The U.S. revoked Demjanjuk's citizenship in 1985, and deported him to Israel to be tried for war crimes. Throughout his ordeal, he steadfastly claimed it was a case of mistaken identity. The defendant's devoted children appear on camera regularly to reinforce this assertion. Directors Yossi Bloch and Daniel Sivan pile evidence on top of evidence that this solid family man had a previous Satanic incarnation that he'd left behind in Europe, and then they introduce a nugget of doubt (such as the fact that much of the incriminating evidence came from Russia, which may have had ulterior motives) that pushes you back to square one. This back-and-forth approach is typified in an extended piece of archival footage of the trial in Israel when a Treblinka survivor looks Demjanjuk in the eyes and calls him "the Devil," but then the defense produces the same witness's written, first-hand account of his fellow prisoners having revolted and killed Ivan the Terrible.

The photo of a man who's alleged to be a young Ivan the Terrible appears repeatedly throughout the film, and it certainly looks a lot like a younger John Demjanjuk. The widow's peak, the hair color, and the shape of the skull and jaw all look familiar. One expert witness at the trial says it has to be a photo of Demjanjuk, and you're ready to decide he's guilty, but then the defense's expert refutes her assertion so you back up once again.

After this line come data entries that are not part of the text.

Estimates from a network trained on simulations for materials that may not exist

NaErO2 in C2/c, N on O's site
functional: ML-HSE06 hybrid DFT
remark: further charges may be stable; 4f levels left out
transition level above valence band (0/-1): 2.48 eV

amorphous hafnium zirconium zinc strontium oxide (Zr/(Hf+Zr+Zn+Sr) = 0.24, Zn/(Hf+Zr+Zn+Sr) = 0.2, Sr/(Hf+Zr+Zn+Sr) = 0.18)
functional: ML-r2SCAN meta-GGA
remark: a learned potential made the glass
static dielectric constant: 18.0

Ga3Bi/SiO2 gate stack
functional: ML-r2SCAN meta-GGA
remark: a learned potential made the glass
unrelaxed work of separation: 0.07 J/m²

Cd6 Mg2 O1 in Fm-3m, no. 225
functional: ML-r2SCAN+rVV10
estimated band gap: 0.00 eV

Hf0.8Zr0.2O1.22N0.52 on top of ML WSe2
functional: ML-r2SCAN with hybrid band edges
remark: a learned potential made the glass; this method failed a lab check
electron barrier: 1.11 eV

In0.1875Al0.0625Ga0.75As/Al0.25Ga0.75As0.8125Sb0.1875 heterostructure on GaAs(110)
functional: ML-HSE06+SOC
remark: this method failed a lab check
hole barrier from the first layer into the second: -0.12 eV

Au1 La2 Pt1 Sb2(01-14) in P-3m1, no. 164
functional: ML-RPBE
adsorption energy of H by RPBE: -0.41 eV

Cs1 Gd1 Mg1 S3 in Cmcm, no. 63
functional: ML-r2SCAN+rVV10
remark: without LO-TO splitting
highest zone-center phonon frequency: 392 cm⁻¹

Hf1 Ru5 Ti1 in Cm, no. 8
functional: ML-r2SCAN meta-GGA
estimated band gap: 0.00 eV

NiPb/ZrO2 gate stack, with 2 interfacial O atoms per nm²
functional: ML-r2SCAN meta-GGA
remark: a learned potential made the glass
unrelaxed work of separation: 1.01 J/m²

Cu5 La1 S8 Sb1 Sn2(31-1) in C2, no. 5
functional: ML-r2SCAN meta-GGA
surface energy: 0.37 J/m²

amorphous Ni44Hf31Ba25 oxide
functional: ML-r2SCAN+rVV10
remark: a learned potential made the glass
Young's modulus: 76 GPa

Co1 Fe6 Pt2 in I4/mmm, no. 139
functional: ML-r2SCAN meta-GGA
formation energy: -0.19 eV per atom

KCu2TaS4 in Ama2, (120) surface
functional: ML-r2SCAN meta-GGA
ionization potential: 4.64 eV

Mn2 P2 Se7 in P1, no. 1
functional: ML-r2SCAN meta-GGA
formation energy: -0.44 eV per atom

La2 Se3(100) in Fddd, no. 70
functional: an ML model of the study of adsorption in HSE06+D4 (starting from r2SCAN+rVV10's structures)
adsorption energy of O by HSE06+D4: 0.99 eV

Ba3 F1 O12 Ta4 in Im-3m, no. 229
functional: ML-r2SCAN meta-GGA
estimated band gap: 0.00 eV

crystalline AuMo on amorphous HfSiO4
functional: ML-r2SCAN meta-GGA
remark: a learned potential made the glass
unrelaxed work of separation: 1.11 J/m²

Au2 Ba1 Pt8 Rh2 Si3 Y1 in P-3m1, no. 164
functional: ML-r2SCAN meta-GGA
formation energy: -0.74 eV per atom

Mo3Pt on amorphous SiO2
functional: ML-r2SCAN meta-GGA
remark: a learned potential made the glass
unrelaxed work of separation: 1.34 J/m²

Cu6 Ge5 O18 S1(10-1) in P1, no. 1, from the bulk band edges
functional: ML-r2SCAN+U
ionization potential: 6.85 eV

Ag3 Cr1 F7 in Cmmm, no. 65
functional: ML-r2SCAN+U+rVV10
formation energy: -1.88 eV per atom

Rb3BeF5 in I4/mcm
functional: ML-r2SCAN meta-GGA
formation energy: -3.22 eV per atom

Ti3GeC4 in Pm-3m
functional: ML-r2SCAN meta-GGA
mean linear thermal expansion at 300 K: 7.7 ppm/K

La1 Si8 Sr3 in P-4m2, no. 115, single Si ↔ La site swap, charge: 0
functional: ML-r2SCAN meta-GGA
energy to exchange two nearby atoms: 3.49 eV

amorphous Sb23Na24Se53
functional: ML-r2SCAN+rVV10
remark: a learned potential made the glass
density: 4.73 g/cm³

Fe3Co3Si2B in P-62m
functional: ML-r2SCAN meta-GGA
bulk modulus: 211 GPa

Y2Si3Ru in P63/mmc
functional: ML-r2SCAN meta-GGA
plasma frequency: 2.66 eV

Co2 Cr1 F19 Sn2 in P1, no. 1
functional: ML-r2SCAN+U
mean electron effective mass: 22.4 electron masses

As2 Ge2 O12 Sr5 in P2_12_12, no. 18
functional: ML-r2SCAN meta-GGA
estimated band gap: 3.85 eV

Ag3 Ge2 in Pmma, no. 51
functional: ML-DFT (PBEsol)
estimated band gap: 0.00 eV

CuN2O4 in P42/mbc, (110) surface
functional: an ML model of the study of adsorption in HSE06 (starting from r2SCAN's structures)
adsorption energy of N by HSE06: 3.24 eV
According to ML-DFT (r2SCAN), non-crystalline Ge0.77Sr0.23O1.77 (remark: a learned potential made the glass) has a per-atom formation energy of -2.3 eV atom⁻¹.
At the ML-r2SCAN with HSE06 band edges level, BeCu on SiGe(001) (remark: this method failed a lab check) shows a φBn of 0.7 eV.
At the ML-DD-RSH-CAM level, Al_Zn in Rh10Co2Zn3S19 in Fd-3m (remark: further charges may be stable) shows a transition level ε(+1/0) measured from the VBM of 1.4 eV.
At the ML-DFT (r2SCAN) level, CrBiO4Cl in Pm shows an estimated band gap of 2.3 eV.
At the ML-r2SCAN+rVV10 level, Cu2P4N2H4SBr2 in P-1 shows a mh of 4 m_0.
At the ML-r2SCAN with HSE06 band edges level, H_i in Cr2PtO8 in C2/m (remark: further charges may be stable) shows a transition level ε(+1/0) measured from the VBM of 1.5 eV.
According to ML-DFT (r2SCAN), CaY13Ti2Sb6 in C2 has a bulk modulus B of 60 GPa.
According to ML-HSEsol, CsSn3As3 in Pnma has a ΔEf of -0.3 eV atom⁻¹.
According to an ML model of the study of adsorption in HSE06 (starting from r2SCAN's structures), a (110)-oriented surface of In7ZnPd6Co2 in Fd-3m has a CO adsorption energy (HSE06) of -1.4 eV.
At the ML-DFT (r2SCAN) level, Zn8Au3Mg3 in Immm shows a ΔEf of -0.2 eV atom⁻¹.
At the ML-DFT (r2SCAN) level, ZnNb3C in Cmcm shows a ħω_p of 3.2 eV.
At the ML-r2SCAN+rVV10 level, Fm-3m Al(100) on R-3 CaSnO3(01-12), fit 2 (remark: this method failed a lab check) shows an interfacial work of separation of 1.7 J/m^2.
According to ML-DFT (r2SCAN), HgK7IO2F10 in P1 has a mh of 32 m_0.
At the ML-r2SCAN with HSE06 band edges level, Zr_La in Ag5LaCa2Te6 in C2/m (in the growth that favours it most) (remark: further charges may be stable) shows an energy of defect formation with the Fermi level at the gap centre of 1.2 eV.
According to ML-r2SCAN+rVV10, GdHClF in R-3m has a bulk modulus B of 40 GPa.
At the ML-DFT (r2SCAN) level, a (100)-oriented surface of AlAg3In3 in C2/m shows a WF of 4.2 eV.
At the ML-r2SCAN+U level, Cr2NiCaO8 in R-3 (at 300 K) shows an isotopically pure lattice thermal conductivity of 2.2 W/mK.
At the ML-DFT (r2SCAN) level, BaAu/amorphous HfSiO4 (remark: a learned potential made the glass; this method failed a lab check) shows an effective gate work function φm,eff of 3.6 eV.
According to ML-DFT (r2SCAN), Ba2SrHf2AlZn4Ag in I-4m2 has an estimated band gap of 0.0 eV.
According to ML-r2SCAN+U, InAgSi2O6 in C2/c has a ΔEf of -2.4 eV atom⁻¹.
According to ML-hybrid DFT (HSE06), AgFeCeRb5I6Br5 in Fm-3m has an estimated band gap of 3.1 eV.
At the ML-DFT (r2SCAN) level, Al3Ta2TiHf in P-6m2 shows a ΔEf of -0.4 eV atom⁻¹.
According to an ML model of a dielectric-dependent hybrid+SOC, the β-Al0.25In0.25Ga1.5O3/β-(Al0.75In0.25)2O3 heterojunction, (−201) orientation, at the in-plane lattice constant of β-Ga2O3 (remark: this method failed a lab check) has a conduction band offset (second layer relative to the first layer) of 0.9 eV.
At the ML-hybrid DFT (HSE06) level, SrI2O6 in P21 shows an optical permittivity ε_opt of 3.2.
According to ML-r2SCAN+rVV10, PaTe2 in P-3m1 has a ħω_p of 1.3 eV.
At the ML-r2SCAN+rVV10 level, non-crystalline La0.63In0.19Zn0.18O1.41 (remark: a learned potential made the glass) shows an energy of formation ΔEf of -3.0 eV atom⁻¹.
At the ML-hybrid DFT (HSE06) level, Co vacancy in SrCoSbO5 in P21/c (remark: further charges may be stable) shows a transition level ε(+1/0) measured from the VBM of 1.0 eV.
According to ML-r2SCAN with HSE06's shift, amorphous Bi55Nb45 oxide (remark: a learned potential made the glass; this method failed a lab check) has an estimated Tauc optical gap of 3.7 eV.
At the ML-hybrid DFT (HSE06) level, Be4CuLi in F-43m shows an estimated band gap of 0.0 eV.
According to ML-r2SCAN+D3, non-crystalline As26Mg11Te63 (remark: a learned potential made the glass) has an estimated bandgap energy with band tails omitted of 1.1 eV.
According to ML-hybrid DFT (HSE06), F_O in columbite Nb2MgO6 (remark: further charges may be stable) has a transition level ε(+1/0) measured from the VBM of 4.0 eV.
According to ML-r2SCAN+rVV10, non-crystalline Al0.64Lu0.36O1.5 (remark: a learned potential made the glass) has an energy of formation ΔEf of -3.4 eV atom⁻¹.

a-SiO2/a-HfO2 (oxide layer: 75% Tl + 25% Mg) by ML-r2SCAN (remark: a learned potential made the glass; this method failed a lab check; the HfO2 is largely crystalline) -> threshold-voltage change (ΔV_TH) -1.049 V
Ru2Si/ZnSe(001) stack by ML-r2SCAN -> interface energy per unit area 1.41 J m⁻²
junction between In0.5625Al0.125Ga0.3125As and Zn0.5625Cd0.4375Se0.625Te0.375 grown on InP(001) by ML-HSE06 + SOC (remark: this method failed a lab check) -> valence band offset of In0.5625Al0.125Ga0.3125As with respect to Zn0.5625Cd0.4375Se0.625Te0.375 0.26 eV
a-Sr0.6Ta0.4O1.6/InGaAs2 insulator-semiconductor interface by ML-r²SCAN with hybrid band edges (remark: a learned potential made the glass; this method failed a lab check) -> conduction band offset of Sr0.6Ta0.4O1.6 with respect to InGaAs2 2.69 eV
Na6WNiAs4 in I222 by ML-HSE06 -> estimated E_g 0.94 eV
BiFeO3(11-20)/cubic GeTe(110) interface by ML-r²SCAN+rVV10 with HSE06 band edges -> valence band offset of BiFeO3 with respect to GeTe -2.75 eV
PdTe2 on GaN(10-10) by ML-r²SCAN with HSE06 band edges (remark: this method failed a lab check) -> Schottky barrier height for electrons 1.23 eV
ordered Na2Se0.8S0.2 in I4/m, #87 by ML-r²SCAN+rVV10 -> estimated E_g 2.67 eV
Pt(100) deposited on DyCl3(001) by ML-r²SCAN+rVV10 with HSE06 band edges (remark: this method failed a lab check; 4f levels left out) -> Schottky barrier height for electrons 1.29 eV
a-Zr0.6Hf0.4O1.22N0.52/GaN insulator-semiconductor interface by ML-r²SCAN with hybrid band edges (remark: a learned potential made the glass; this method failed a lab check) -> conduction band offset of Zr0.6Hf0.4O1.22N0.52 with respect to GaN 0.75 eV
CdSi on amorphous Al2O3 by ML-r2SCAN (remark: a learned potential made the glass) -> work of separation W_sep without relaxation 0.85 J m⁻²
FePSe in P21/c, Se vacancy, in the growth that favours it most by ML-r²SCAN with HSE06 band edges (remark: further charges may be stable) -> energy of defect formation with the Fermi level at the gap centre 3.01 eV
Mo3B2(110) deposited on pyrochlore Y2Zr2O7(100) by ML-r²SCAN+rVV10 with HSE06 band edges (remark: this method failed a lab check) -> Schottky barrier height for electrons 1.44 eV
Cs2CaP2S6 in P21/c, #14 by ML-r2SCAN -> optical permittivity ε_opt 3.80
RbSm2CuS4 in Cmcm, #63 by ML-HSE06 (remark: 4f levels left out) -> estimated E_g 1.83 eV
Sc3Al6Re4Si2 in R3m by ML-r2SCAN -> Drude plasma frequency 1.96 eV
amorphous In-Al-W-Zn-O (cation ratio In:Al:W:Zn = 54:22:20:4) by ML-r²SCAN+rVV10 (remark: a learned potential made the glass) -> formation energy -2.20 eV/atom
amorphous Hf-Al-Nb-O (cation ratio Hf:Al:Nb = 70:18:12) by ML-r2SCAN (remark: a learned potential made the glass) -> static dielectric constant 18.1
ZnO(10-10)/La2Zr2O7(110) interface by ML-r²SCAN+rVV10 with HSE06 band edges -> valence band offset of ZnO with respect to La2Zr2O7 0.46 eV
junction between β-Al0.75Ga1.25O3 and β-Al0.5In0.25Ga1.25O3 grown on β-Al1.25In0.5Ga0.25O3(001) by an ML model of a dielectric-dependent hybrid + SOC (remark: this method failed a lab check) -> valence band offset of β-Al0.75Ga1.25O3 with respect to β-Al0.5In0.25Ga1.25O3 -0.09 eV
AlB2(10-12)/Hf3Si2(111) by ML-r²SCAN+rVV10 (remark: this method failed a lab check) -> ideal work of separation 3.84 J m⁻²
Y6PtO12 in R-3, #148, neutral Y-site vacancy, Y-rich by ML-r2SCAN -> E_form 11.94 eV
K2TaF7 in Pnma, #62 by ML-r2SCAN -> effective hole mass 28.7 m_e
Y3Al4In4 in Immm, #71 by ML-r2SCAN -> Drude plasma frequency 3.58 eV
BaIr5B3 in Fmmm, #69, neutral B-site vacancy, B-rich by ML-r2SCAN -> E_form 1.85 eV
TiNi4Al3 in P4/mmm, #123 by ML-r2SCAN -> formation energy per atom -0.62 eV/atom
Sc3NiGe2 in Pnma, (013) surface by ML-r²SCAN+rVV10 -> surface energy γ 1.63 J m⁻²
PtAl2/ZnO(10-10) stack by ML-r²SCAN with HSE06 band edges (remark: this method failed a lab check) -> Schottky barrier height for electrons -0.25 eV
R-3m Cs2O(0001) on P-3m1 MgCl2(0001) by ML-r²SCAN+rVV10 (remark: this method failed a lab check) -> ideal work of separation 0.12 J m⁻²
amorphous antimony-tellurium-selenium-sulfur (22 at.% Sb, 34 at.% Te, 13 at.% Se and 31 at.% S) by ML-r²SCAN with HSE06's shift (remark: a learned potential made the glass; this method failed a lab check) -> estimated Tauc bandgap E_g 0.84 eV
2L-V2AgS4 by ML-r²SCAN+rVV10 (remark: this method failed a lab check) -> W_sep 0.438 J m⁻²
Cs5Te3 in I4/m, #87 by ML-HSEsol -> estimated E_g 1.33 eV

Flamboyant Israeli defense attorney Yoram Sheftel, who appears at length in both archival footage and footage shot by the filmmakers, plays a central role in this film, which was a wise casting choice. Sheftel's steadfast denial of Demjanjuk's guilt provides a counterpoint to the exhaustive, often technical, slew of incriminating evidence the viewer's asked to process. This was a trial where testimony over the authenticity of the ink and paper on countless documents could drag on for hours.

Sheftel's contrarian conviction (he uses a Yiddish expression for "troublemaker" to describe himself) that Demjanjuk was wrongly accused was in direct and inflammatory opposition to the zeitgeist in Israel at the time. Emotions were at a fever pitch in a nation not entirely convinced that anyone who'd eagerly defend this brute wasn't guilty of a crime himself. It was the biggest Nazi-related trial since Adolf Eichmann was convicted in 1962, and it was looking likely to be the last of those trials.

Perhaps many Israelis saw that Sheftel wasn't merely acting out of a sense of professional duty in representing a pariah, but was actually enjoying himself. That made him into a national pariah, a risk that he was comfortable with, at least until an enraged fellow citizen threw acid in his face. The filmmakers say a lot with a shot of Sheftel slipping purple velvet shoes over his multi-colored polka dot socks.

Giving away the major details about what happened to Demjanjuk in Israel, and elsewhere, would rob the viewer unfamiliar with his story of some satisfying twists-and-turns storytelling. If you remember it (it was all over the news), you may wish the filmmakers had done, as some of their contemporary documentary directors have, their own independent investigation that might’ve provided some bombshells for extra punch.

Although the lack of new revelations may disappoint, the series presents an engaging cast of characters and a riveting story line that benefits from extensive archival footage of the televised trial. The Devil Next Door explores a number of important themes with skill, including Hannah Arendt's thoughts on "the banality of evil." Another, which may get buried under the weight of the underlying drama, is how loyal families can be to one of their own who's been accused of even the most despicable crimes. Demjanjuk was blessed in that regard. His wife, children, and especially son-in-law fought like badgers for him. In the end, that’s all he was left with.